While walking around Riga, we accidentally come across a map shop in the former Berga Bazārs passage. At first glance, it simply looks like a good shop, with a good selection of international maps and guidebooks.
But then we discover the shelf of Russian maps, which looks as though it offers detailed maps of non-existent worlds. An atlas of the Jewish Autonomous Region of Birobidzhan, Stalin’s anti-Israel along the Amur, where only one percent of Jews live today, but they still publish a Yiddish-language newspaper, and learning Yiddish is mandatory in elementary school. A map for getting around Lake Ladoga, when only getting there is harder than getting to the Moon. An atlas for the residents of Murmansk, where it was not difficult to get with a free train ticket for Hungarians during WWI, they just had to build the railway.
Prokudin-Gorsky: Austro-Hungarian prisoners of war on the construction of the Murmansk railway (the “Murmelbahn”)
But the real fun is yet to come. It is only when we pay that we notice the infinte stacks of map sections standing from floor to ceiling behind the counter with the trilingual inscription that these are top secret topographic maps of the Soviet Army.
We look inside. Hungary is covered by four 1:500,000 secitons, but there are also 1:25,000 maps of larger cities. Our city names written in Cyrillic letters sound like when I hear them from old men all over the former Soviet Union who once served in the occupying Red Army. Out of curiosity, I look for the former Soviet military airport in Mátyásföld, east of Budapest, which I knew when it was still operating, and which after their withdrawal turned out to have been manned by Georgian officers. However, the detailed map of Budapest hides the existence of the airport even from their own officers: it marks arable lands in its place.
The shop boy, enjoying our enthusiasm, also shows us a detailed map of Washington D.C. with the Pentagon and the White House, where each facility is marked with a different color according to its function and population density. It turns out that the Soviet army was creating similarly detailed maps of the entire world they were interested in and updating them at least every decade.

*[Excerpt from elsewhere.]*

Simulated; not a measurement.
{"formula": "Li2O2", "space_group": "P6_3/mmc", "property": "point defect", "of": {"defect": "N on O's site"}, "method": {"name": "r²SCAN supercell at one k-point, searched from several starting structures in PBEsol, corrected for its size, and set against HSE06's band edges", "program": "VASP 6.6.1, with our DFT code for the band edges and the permittivity, and pydefect 0.10.1 for the correction", "known_error": "Twenty-four acceptors' levels were 0.26 eV from measured ones on average, and mostly too deep; formation energies were 0.5 eV off for Schottky and Frenkel pairs, nearly all in halides, and a like calculation of neutral oxygen vacancies was 0.8 eV off."}, "notes": ["Charges from +1 to −1 were calculated, in a supercell of 96 atoms whose images lie 9.8 Å apart. There, at one k-point, VASP relaxed nine defect structures with PBEsol, and then, with r²SCAN, the best at each charge that the defect held. A relaxation stops, often at its first step in the second functional, once it is predicted to gain under 4 meV more in the first or 8 meV in the second, and that gain is counted. One that runs out of steps may have up to 50 meV left. The size correction (after Kumagai and Oba) uses a static permittivity of 7.2 to 11.5 by axis.", "The remaining notes are on the crystal's structure and ground state.", "The gap in r²SCAN is typically 20 to 30% too narrow, by our tests."], "caution": "Some of these results are doubtful; see the notes after them.", "values": {"host_band_gap_eV": 4.44, "stable_charges": [1, 0, -1], "transition_levels": [{"charges": "+1/0", "above_valence_band_eV": 1.09, "below_conduction_band_eV": 3.34}, {"charges": "0/-1", "above_valence_band_eV": 3.13, "below_conduction_band_eV": 1.31}], "formation_energy_with_fermi_level_at_valence_band_top_eV": {"+1": 2.58, "0": 3.67, "-1": 6.8}, "formation_energy_with_fermi_level_in_mid_gap_eV": 3.67, "growth_for_these_energies": {"chemical_potentials_from_elements_at_0_K_eV": {"N": -1.76, "O": -0.16}, "in_equilibrium_with": ["solid Li₂O from the Materials Project", "solid LiNO₃ from the Materials Project"]}, "unpaired_electrons": {"+1": 0, "0": 1, "-1": 0}, "capture_of_a_carrier": {"charge_before": -1, "captures": "hole", "zero_phonon_line_eV": 3.13, "relaxation_energy_eV": 1.52, "mean_phonon_energy_meV": 77, "huang_rhys_factor": 19.7, "classical_barrier_to_nonradiative_capture_eV": 0.42, "emission_peak_if_radiative_eV": 1.61, "emission_width_at_300_K_eV": 0.85}}, "structure": {"cell": {"a": 3.112, "c": 7.595}, "sites": [["Li", "2a", 0, 0, 0], ["Li", "2c", "1/3", "2/3", 0.25], ["O", "4f", "1/3", "2/3", 0.6494]], "relaxed_in": "r²SCAN", "starting_structure": "a calculated one from the Materials Project"}, "ground_state": {"method": "r²SCAN", "program": "our DFT code", "energy_above_hull_meV_per_atom": 0, "magnetic_order": "none"}, "notes_on_the_results": {"notes": ["Aligned by the mean electrostatic potential, HSE06's valence-band top lies 0.91 eV below r²SCAN's, and its conduction-band bottom 0.73 eV above r²SCAN's, whose gap is 2.80 eV with the supercell's settings. Unless it is said below, a deep level stays put while those edges move, so its depth changes by that edge's shift.", "At a charge of −1, it has 2 O at 1.44 to 1.58 Å, where O had 1 O at 1.53 Å, and lies 0.3 Å off the site, and one O atom has moved 1.5 Å towards the defect's site. At a charge of 0, with one unpaired electron and 54% of the atoms' spin on one N, it has 2 O at 1.33 to 1.41 Å, where O had 1 O at 1.53 Å, and lies 0.3 Å off the site, and one O atom has moved 1.9 Å towards the defect's site. At a charge of +1, it has 2 O at 1.27 to 1.31 Å, where O had 1 O at 1.53 Å, and lies 0.3 Å off the site, and one O atom has moved 1.9 Å towards the defect's site.", "By these energies the crystal can't form from O₂ at 1000 K and 1 bar (−1.10 eV for O), so the growth that needs the least of that gas is taken, whether or not it is the best.", "At a charge of −1 the defect can capture a hole from the valence-band top, which frees 3.13 eV. The atoms then move, by 2.1 amu^½ Å in mass-weighted distance, and give 1.52 eV to phonons, so the emission peaks at 1.61 eV. Of that relaxation, 0.49 eV is the correction for the cell's size, mostly for the ions' polarisation beyond it. The motion and its forces are only those within the cell. By the forces that set off that motion, the phonons' mean energy is 77 meV, and so the Huang–Rhys factor is 20. That makes the band 0.81 eV wide at half its height in the cold, and 0.85 eV at 300 K. The two states' parabolas cross 0.42 eV up, which is the classical barrier to capture without light. Any error in HSE06's gap passes into these energies. Stiff modes rule the phonons' mean energy, so the Huang–Rhys factor is a lower bound. The hole is taken from its band's edge, though by this method it first traps itself in this crystal, by 0.83 eV, which would lower the zero-phonon line by as much. In our tests in GaN, this method's emission peaks were 0.15 to 0.9 eV too low.", "By this method, the last electron at a charge of −1 is bound hardly more deeply, if at all, than one that traps itself in the perfect crystal, which gains perhaps 1.92 eV with its self-interaction avoided. So it may belong or pass to the host, and that charge may not be stable. Only the nearest neighbours are listed, so longer bonds may be left out. HSE06 often makes so wide a gap too narrow, by a few tenths of an eV or, in the widest, by over 2 eV, so levels may lie further from one edge or both than is given, and one just inside the true gap may be missed. The edges' error also passes into the formation energies of charged states, and of those with a shallow or localised carrier."]}, "run_times": {"this_property": ["Our DFT code, r²SCAN single point (8 atoms, 192 k-points): 2 s on 4 vCPUs (AMD EPYC).", "Our DFT code, HSE06 single point with band energies (8 atoms, 192 k-points, bands at 1 k-point): 17 s on 16 vCPUs (AMD EPYC).", "Our DFT code, r²SCAN single point with band energies (8 atoms, 324 k-points, bands at 4 k-points): 4 s on 4 vCPUs (AMD EPYC).", "Our DFT code, r²SCAN DFPT Γ-point phonons, permittivity and Born charges with their ground state (8 atoms, 324 k-points, 400-point k-mesh for the field's response in a reduced basis): 61 s on 16 vCPUs (Intel Xeon).", "pydefect, finite-size charge corrections, 9 runs: 2 to 3 s each on 4 vCPUs (AMD EPYC), summing to 22 s.", "Its runs, timed or not, include those on the perfect crystal, and any on an element, but not those behind its hull of competing phases."]}}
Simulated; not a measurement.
{"formula": "Li2CdZnP2", "space_group": "R3m", "property": "band gap", "method": {"name": "HSE06, without phonons or spin–orbit coupling, but for the values that name the coupling", "program": "dft", "known_error": "In our tests on 150 semiconductors to which it gave 1 to 4 eV, HSE06 missed the measured gap by 0.3 eV on average, and was up to about 1 eV too narrow in ionic ones."}, "structure": {"cell": {"a": 4.172, "c": 20.504}, "sites": [["Li", "3a", 0, 0, 0], ["Li", "3a", 0, 0, 0.4971], ["Cd", "3a", 0, 0, 0.2483], ["Zn", "3a", 0, 0, 0.7484], ["P", "3a", 0, 0, 0.3766], ["P", "3a", 0, 0, 0.8677]], "relaxed_in": "r²SCAN", "starting_structure": "a calculated one from the Materials Project"}, "values": {"band_gap_eV": 1.81, "gap_type": "direct", "valence_top_at": "Γ", "conduction_bottom_at": "Γ", "least_direct_gap_eV": 1.81, "band_gap_with_spin_orbit_eV": 1.8}, "ground_state": {"method": "r²SCAN", "program": "dft", "energy_above_hull_meV_per_atom": 17, "band_gap_eV": 1.44, "magnetic_order": "none"}, "notes_on_the_results": {"notes": ["The gap with spin–orbit coupling is HSE06's, less the 0.01 eV that the coupling takes from the gap in r²SCAN on this structure."]}, "run_times": {"this_property": ["HSE06 single point with band energies (6 atoms, 196 k-points, bands at 1 k-point): 21 s on 16 vCPUs (Intel Xeon).", "r²SCAN+SOC single point with band energies (6 atoms, 108 k-points, with a search for the band edges over many further k-points): 9 s on 16 vCPUs (Intel Xeon).", "Together these used 8.0 vCPU-minutes.", "Of these, the runs added for a study of the band edges with spin–orbit coupling (methods run: r²SCAN+SOC) used 2.4 vCPU-minutes.", "A calculation may also rest on runs that weren't added for it."]}}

“How did you lay hands on this material?” I ask the tactless question, but the boy answers readily. He tells us that in 1992, during the Soviet army’s withdrawal from Latvia, the owner of this shop worked with them as a civilian employee, and he heard about the secret map material being handed over to the paper factory for destruction. He immedietaly began negotiating with the responsible comrade in order to purchase at least the most interesting sections. The army at first refused, then, a week later, they asked $14,000 for the material they wanted. Our man got the money – don’t ask how, the boy adds –, and went to the warehouse to get the goods. However, the warehousemen were too lazy to sort out the requested sections, and told him to take it all. He transported from there four hundred tons of map sections in several railroad wagons, and there is still plenty of them today. Except for San Francisco, the boy adds, because someone from there once discovered the shop and wrote an article about it. After that, the locals bought up all their sections like hotcakes. There is already a shortage of Washington, too.
At about the final words, a group of six or seven young Americans enter the shop. They are looking for a section of South Carolina, the city of Greenville. They get it and their jaws drop. “Oh my God, here’s our lakeside cottage”, one of the girls screams. “Here’s our church!” They immediately buy two copies. “Shouldn’t we have four? How many more of this are left?” “Seventy-one more.”

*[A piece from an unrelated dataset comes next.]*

2.71, 0.639], [-7.665, 9.936, 0.639], [0.0, 2.71, 0.639], [-6.387, 9.033, 0.639], [-3.832, 5.42, 0.639], [-6.387, 5.42, 0.639], [-1.278, 5.42, 0.639], [-8.942, 9.033, 0.639], [-1.278, 1.807, 0.639], [-6.387, 8.13, 1.916], [-3.832, 4.517, 1.916], [-6.387, 4.517, 1.916], [-1.278, 4.517, 1.916], [-8.942, 8.13, 1.916], [-1.278, 0.903, 1.916], [-7.665, 7.227, 1.916], [-5.11, 3.613, 1.916], [-5.11, 7.227, 1.916], [-2.555, 3.613, 1.916], [-10.22, 7.227, 1.916], [0.0, 3.613, 1.916], [-7.665, 6.323, 3.194], [-2.555, 6.323, 3.194], [-5.11, 6.323, 3.194], [-2.555, 2.71, 3.194], [-7.665, 9.936, 3.194], [0.0, 2.71, 3.194], [-6.387, 9.033, 3.194], [-3.832, 5.42, 3.194], [-6.387, 5.42, 3.194], [-1.278, 5.42, 3.194], [1.278, 1.807, 3.194], [-1.278, 1.807, 3.194], [0.0, 3.612, 4.472], [0.001, -0.002, 4.472], [-5.11, 3.614, 4.466], [-2.554, 3.613, 4.469], [-7.664, 7.23, 4.465], [-5.111, 7.226, 4.468], [-6.386, 8.134, 4.471], [-6.388, 4.517, 4.473], [-1.277, 4.515, 4.472], [-8.942, 8.132, 4.473], [-3.831, 4.515, 4.47], [-1.277, 0.904, 4.474], [-0.004, 2.703, 5.753], [-5.11, 6.324, 5.751], [-6.388, 9.03, 5.75], [-2.552, 6.321, 5.748], [1.276, 1.801, 5.752], [-1.28, 1.798, 5.756], [-1.277, 5.414, 5.753], [-7.666, 9.931, 5.752], [-6.386, 5.416, 5.754], [-3.832, 5.417, 5.749], [-7.666, 6.322, 5.743], [-2.555, 2.704, 5.75], [-0.004, 3.612, 7.011], [-5.106, 3.623, 7.008], [-5.106, 7.237, 7.012], [-7.665, 7.235, 7.0], [-0.0, 0.003, 7.021], [-2.562, 3.619, 7.011], [-3.834, 4.522, 7.019], [-3.83, 8.133, 7.024], [-6.386, 8.133, 7.024], [-8.942, 8.129, 7.025], [-1.281, 0.894, 7.029], [-1.282, 4.512, 7.032], [-8.931, 9.025, 8.343], [-6.388, 9.048, 8.334], [-1.287, 5.422, 8.349], [-1.287, 1.785, 8.354], [-3.838, 5.432, 8.351], [-0.006, 2.668, 8.317], [-6.38, 5.43, 8.353], [-7.656, 6.314, 8.317], [-2.558, 6.305, 8.33], [-5.113, 6.318, 8.328], [-2.56, 2.686, 8.337], [-7.662, 9.927, 8.318], [-0.001, 3.765, 9.328], [-7.653, 7.401, 9.35], [-5.114, 3.808, 9.352], [-2.584, 3.791, 9.376], [-5.093, 7.418, 9.361], [0.005, 0.161, 9.414], [-3.846, 4.475, 9.552], [-3.831, 8.082, 9.564], [-6.379, 8.095, 9.595], [-8.909, 8.079, 9.595], [1.252, 4.429, 9.604], [-1.284, 4.438, 9.605], [-7.323, 9.086, 12.048], [-0.44, 4.478, 12.237], [-7.228, 6.36, 12.404], [-0.029, 1.458, 12.58], [-3.102, 3.588, 12.554], [-6.826, 6.15, 15.179], [-3.458, 3.797, 15.311], [-7.271, 9.18, 15.175], [-0.445, 4.387, 15.253], [-0.014, 1.363, 15.398], [-3.871, 6.784, 15.32], [-7.281, 9.188, 18.191], [-3.888, 6.788, 18.246], [-0.46, 4.366, 18.236], [-0.044, 1.362, 18.29], [-6.854, 6.173, 18.105], [-3.452, 3.77, 18.268]]}}], "notes_on_the_results": {"notes": ["the search could add or remove atoms at the chemical potentials given, as if from a reservoir, and the interface energy includes what that gained; had the two crystals been their only source, with pure elements left over, the same cells would give 3.88 J/m², or less if those elements reacted in turn"]}, "run_times": ["structure search with the learned potential PET-MAD, 2 runs (110 to 220 atoms): 638 to 648 s each on 16 vCPUs (AMD EPYC, Intel Xeon).", "r²SCAN relaxation in our DFT code (220 atoms): 417 s on 16 vCPUs (AMD EPYC).", "r²SCAN single point in our DFT code (220 atoms): 555 s on 16 vCPUs (AMD EPYC)."]}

by itself, from the clean face, goes on depositing its own metal", "650 °C": "unlimited growth, off the film's composition, with solid C favoured; the co-reactant by itself, from the clean face, goes on depositing its own metal"}, "°C": [100, 150, 200, 250, 300, 350, 400], "Co in a cycle": [0.012, 0.0059, 0.12, 0, 0, 0, 0], "Al in a cycle": [0.0071, 0.0059, 0.12, 0, 0, 0, 0], "Co from the precursor alone, with no sink for its carbon": [0.01, 0, 0.11, 1.5, 2.2, 2.4, 2.5], "Co from the precursor alone, if its residues can form solids, and its carbon graphite, with no barrier": [0.01, 0.0054, 0.26, 3.0, 2.9, 4.4, 9.2], "still_changing_in_the_last_cycle": "100 to 225 and 375 to 500 °C", "C left in broken ligands by its first dose": [5.2, 6.9, 9.9, 11, 11, 10, 9.8], "at_400_°C_where_the_cycles_give_no_growth": {"left_on_each_nm2": {"Al*": 6.4, "CCC*": 4.4, "Al(CH3CH(CH2)CH3)*": 3.2}, "most_limiting_step": "C2H2* → C2H2(g), in the dose and purge of Al(CH3CH(CH2)CH3)3. Its barrier on the bare face is 3.48 eV. Made ten times faster both ways, it raises the growth a few cycles later from 0.0014 to 0.0068, the most of 33 tried that pile up no residue. Over the last 20 of 200 more cycles the mean growth is 0.005 with that haste, and 0.0013 without."}}, "optB88-vdW": {"outcomes": {"50 to 100 °C": "no growth of CoAl, with solid C favoured", "125 °C": "unlimited growth, with solid C favoured", "150 to 475 °C": "no growth of CoAl, with solid C favoured", "500 to 550 °C": "no growth of CoAl, with solid C favoured; the co-reactant by itself, from the clean face, goes on depositing its own metal", "575 to 650 °C": "the cycles deposit an excess of the co-reactant's metal, with solid C favoured; the co-reactant by itself, from the clean face, goes on depositing its own metal"}, "°C": [100, 150, 200, 250, 300, 350, 400], "Co in a cycle": [0.042, 0.024, 0, 0, 0, 0, 0], "Al in a cycle": [0.011, 0, 0, 0, 0, 0, 0], "Co from the precursor alone, with no sink for its carbon": [0.028, 1.0, 2.1, 2.2, 2.2, 2.3, 2.4], "Co from the precursor alone, if its residues can form solids, and its carbon graphite, with no barrier": [0.029, 1.1, 2.4, 2.5, 3.6, 7.9, 22], "still_changing_in_the_last_cycle": "75 to 150, 450 to 475 and 525 °C", "C left in broken ligands by its first dose": [5.7, 8.4, 9.5, 8.9, 9.0, 9.4, 9.4], "at_100_°C_where_the_cycles_give_no_growth": {"left_on_each_nm2": {"C2H2*": 6.3, "H*": 4.4, "Al(CH3CH(CH2)CH3)(CH2CHCH2)*": 1.9, "CHC*": 0.26}, "most_limiting_step": "C2H2* → C2H2(g), in the dose and purge of Co(CH2CHCH2)(CO)3. Its barrier on the bare face is 2.90 eV. Made ten times faster both ways, it raises the growth a few cycles later from 0.04 to 0.085, the most of 17 tried that pile up no residue. Over the last 20 of 200 more cycles the mean growth is 0.084 with that haste, and 0.039 without."}}, "RPBE": {"outcomes": {"50 to 550 °C": "no growth of CoAl", "575 to 650 °C": "no growth of CoAl, with solid C favoured"}, "°C": [100, 150, 200, 250, 300, 350, 400], "Co in a cycle": [0, 0, 0, 0, 0, 0, 0], "Al in a cycle": [0, 0, 0, 0, 0, 0, 0], "Co from the precursor alone, with no sink for its carbon": [0, 0, 0, 0, 0, 0, 0], "Co from the precursor alone, if its residues can form solids, and its carbon graphite, with no barrier": [0, 0, 0, 0, 0, 0, 0], "still_changing_in_the_last_cycle": "650 °C", "C left in broken ligands by its first dose": [0, 0, 0, 0, 0, 0, 0], "at_400_°C_where_the_cycles_give_no_growth": {"left_on_each_nm2": {"C*": 0.23}, "most_limiting_step": "None was confirmed. Making Al(CH3CH(CH2)CH3)3* → Al(CH3CH(CH2)CH3)2* + CH3CH(CH2)CH3* ten times faster both ways raises the growth a few cycles later from 0.00058 to 0.001, the most of 32 tried that pile up no residue, but that gain fades. Over the last 20 of 200 more cycles the mean growth is 0.0002 with that haste, and 0.00023 without. No other step was followed so long."}}, "rev-vdW-DF2, if every adsorbate crowds every other": {"50 to 150 °C": "no growth of CoAl, with solid C favoured", "175 to 250 °C": "unlimited growth, off the film's composition, with solid C favoured", "275 to 650 °C": "no growth of CoAl, with solid C favoured"}}, "one_simulated_cycle": {"about": "Cycle 35 of rev-vdW-DF2's simulation at 150 °C, on each nm². Only the largest amounts are given.", "doses": [{"dose": "Co(CH2CHCH2)(CO)3", "gases_given_off_less_taken_up": {"CO(g)": 1.0, "Co(CH2CHCH2)(CO)3(g)": -0.34, "C2H2(g)": 0.2, "H2(g)": 0.18, "C2H4(g)": 0.034, "CH3C(CH2)CH3(g)": 0.013, "CH3CCH(g)": 0.011}, "left_after_its_purge": {"C2H2*": 4.9, "H*": 4.4, "Al(CH3CH(CH2)CH3)(CH2CHCH2)*": 1.7, "CCC*": 0.66, "Al(CH2CHCH2)*": 0.44, "CH3C(C)CH*": 0.36}, "change_in_solids": {"CoAl(s)": 0.24, "Co(s)": 0.089}}, {"dose": "Al(CH3CH(CH2)CH3)3", "gases_given_off_less_taken_up": {"CH3C(CH2)CH3(g)": 1.0, "H2(g)": 0.52, "Al(CH3CH(CH2)CH3)3(g)": -0.34, "C2H2(g)": 0.13, "C2H4(g)": 0.07, "CH3CCH(g)": 0.022, "CH3CHCH2(g)": 0.013}, "left_after_its_purge": {"C2H2*": 4.9, "H*": 4.4, "Al(CH3CH(CH2)CH3)(CH2CHCH2)*": 1.3, "Al(CH2CHCH2)*": 0.67, "CCC*": 0.66, "Al(CH3CH(CH2)CH3)*": 0.39}, "change_in_solids": {"CoAl(s)": 0.096, "Co(s)": -0.089}}], "atoms_still_piling_up_in_each_cycle": {"H": 0.0098}}, "simulated_window_up_to_400_°C": {"rev-vdW-DF2": "none", "r²SCAN+rVV10": "none", "optB88-vdW": "none", "RPBE": "none", "agreement": "No functional has one.", "rev-vdW-DF2, if every adsorbate crowds every other": "none", "rev-vdW-DF2, if the steps whose tops weren't found have no barrier": "none"}}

The leader of the group explains that they are helping out at a local Latvian scout camp, the others for the first time, but he has been coming back. “And how did you find this shop?” “A friend of mine had been here and he said I absolutely must check it out, because OMG, what material is there here!”
It’s truly amazing, bizarre and depressing to see so clearly the appetite with which the Soviet army and, of course, the Soviet state that controlled it, kept track of the part of the world they were interested in. And it’s a little psychological background addition to the current insatiable appetite of the Russian state.
Just for the sake of a souvenir, we buy the 1989 edition of the Hungarian section including Budapest (yes, it was still updated then, immediately before their withdrawal!), as well as a good reference book: The Red Atlas. How the Soviet Union secretly mapped the world, 2017. Only after leaving the store I recall that I didn’t check out how the Soviet barracks in the Western Hungarian Hajmáskér and the surrounding Soviet firing range in the Bakony mountains where we practiced so much when I was a tank driver, were depicted, if at all. I have to go back and check it.